But she managed to turn her painful adolescent memories into a successful career leading the federal government’s campaign against bullying. At 26, she coordinates a federal effort that spans nine departments and 32 offices.

Her rapid success has put her in the running for a Samuel J. Heyman Service to America Medal for outstanding public service.

She is one of 33 finalists, nine of whom will be awarded medals by the nonprofit Partnership for Public Service in the fall.

In the years since she was teased and taunted, she has dedicated herself to trying to understand the roots of bullying and to help schools find effective strategies to stop it.

Looking back, she said, “I don’t blame the other kids. I blame the school a lot more. . . . The school let it happen, and it just grew in magnitude.”

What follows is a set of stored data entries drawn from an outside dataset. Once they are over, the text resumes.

MnFeIr2Co2Ga2 (space group P-4m2), substitutional Cr impurity at the Fe site (Cr(Fe)), substituted fraction x = 1/4
functional: PBEsol+DMFT
largest long-lived d-shell local moment in the paramagnetic state: 3.502 μB
instantaneous d-shell moment (maximum over sites): 3.679 μB

WV2O5N (space group Cm), middle impurity pair
functional: PBEsol+DMFT
largest long-lived d-shell local moment in the paramagnetic state: 1.926 μB
instantaneous d-shell moment (maximum over sites): 2.199 μB

TiFeSi (space group Pnma)
functional: PBEsol+DMFT
largest long-lived d-shell local moment in the paramagnetic state: 0.107 μB
instantaneous d-shell moment (maximum over sites): 1.680 μB
ratio of the quasiparticle effective mass to the band mass: 1.253

Fe2AlB2 (space group Cmmm), substitutional Ni impurity at the Fe site (Ni(Fe)), substituted fraction x = 1/10
functional: PBEsol+DMFT
largest long-lived d-shell local moment in the paramagnetic state: 0.756 μB
instantaneous d-shell moment (maximum over sites): 1.782 μB

NiO2F (space group C222_1), neutral Ni vacancy defect (v(Ni)), 32 atoms per supercell
functional: PBEsol+DMFT
largest long-lived d-shell local moment in the paramagnetic state: 1.560 μB
instantaneous d-shell moment (maximum over sites): 1.752 μB

CoPtNi5 (space group R3m), (11-20) surface, 3.8 Å film
functional: PBEsol+DMFT
largest long-lived d-shell local moment in the paramagnetic state: 1.619 μB
instantaneous d-shell moment (maximum over sites): 1.888 μB
ratio of the quasiparticle effective mass to the band mass: 3.649

CrCo5(100) slab (space group C2/m), slab thickness = 7.3 Å
functional: PBEsol+DMFT
largest long-lived d-shell local moment in the paramagnetic state: 0.656 μB
instantaneous d-shell moment (maximum over sites): 2.192 μB
ratio of the quasiparticle effective mass to the band mass: 1.954

Nb2AlC MAX phase (space group P6_3/mmc), substitutional Fe impurity at the Al site (Fe(Al)), 12.5% Fe-doped
functional: PBEsol+DMFT
largest long-lived d-shell local moment in the paramagnetic state: 2.455 μB
instantaneous d-shell moment (maximum over sites): 2.712 μB

Rh12CoNi3 (space group P4/mmm), Ir substituting for Rh (site 1 of 5), 8.33% Ir
functional: PBEsol+DMFT
largest long-lived d-shell local moment in the paramagnetic state: 0.839 μB
instantaneous d-shell moment (maximum over sites): 1.690 μB

orthorhombic ZnSiN2 (space group Pna21), Pd substituting for Si, 1 in 8
functional: PBEsol+DMFT
largest long-lived d-shell local moment in the paramagnetic state: 0.629 μB
instantaneous d-shell moment (maximum over sites): 1.206 μB

FeW3B4 (space group Pc)
functional: PBEsol+DMFT
largest long-lived d-shell local moment in the paramagnetic state: 1.063 μB
instantaneous d-shell moment (maximum over sites): 2.019 μB
ratio of the quasiparticle effective mass to the band mass: 1.865

Ca2FePbO6 (space group P21/c), Li substituting for Ca, 1 in 8
functional: PBEsol+DMFT
remark: not the ground state
largest long-lived d-shell local moment in the paramagnetic state: 4.471 μB
instantaneous d-shell moment (maximum over sites): 4.527 μB

Co2Se3 (dicobalt triselenide), slab cut parallel to the (0001) plane, thickness: approx. 10 Å
functional: PBEsol+DMFT
largest long-lived d-shell local moment in the paramagnetic state: 0.733 μB
instantaneous d-shell moment (maximum over sites): 1.573 μB
ratio of the quasiparticle effective mass to the band mass: 1.553

SrLaFeSnO6 (space group Pc)
functional: PBEsol+DMFT
remark: not the ground state
largest long-lived d-shell local moment in the paramagnetic state: 4.697 μB
instantaneous d-shell moment (maximum over sites): 4.726 μB

LiNiH3 (space group Pm-3m), O substituting for H, 1 in 24
functional: PBEsol+DMFT
largest long-lived d-shell local moment in the paramagnetic state: 0.099 μB
instantaneous d-shell moment (maximum over sites): 1.028 μB

NiSO4 (space group Cmcm), neutral O interstitial, 48-atom cell
functional: PBEsol+DMFT
remark: not the ground state
largest long-lived d-shell local moment in the paramagnetic state: 1.886 μB
instantaneous d-shell moment (maximum over sites): 1.916 μB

Despite repeated complaints from Temkin and her parents, the administrators’ interventions led only to more retaliation and isolation, she recalled.

In ninth grade, her parents enrolled her in a private school, where she got a fresh start. She went on to Vassar College and then graduate school at Pennsylvania State University, where she studied education policy and human development and focused her research on bullying.

Her career break came at an international bullying-prevention conference in Pittsburgh, where she heard Kevin Jennings, then assistant deputy secretary for the Office of Safe and Drug-Free Schools in the Education Department, speak about elevating the role of social and emotional health and school climate in education reform.

Jennings, a civil rights and gay rights activist, had been hired to step up the government’s efforts in combating bullying. But he had little time to devote to the issue in a job that included responding to school shootings, drug and alcohol abuse, and an H1N1 flu outbreak.

So he was intrigued when Temkin introduced herself after his speech that day, told him about her research and said, “Let me help you achieve your goals.”

A few months later, Temkin started working for the Education Department as an unpaid intern. She moved to Washington in May 2010 and was put in charge of organizing the first federal bullying-prevention summit that August, which brought together 150 people, mostly government and nonprofit-group leaders, to organize a response. The third annual summit was held this week in Washington.

By September 2010, instead of returning to graduate school, she moved into a staff position as the first-ever federal employee devoted to bullying prevention.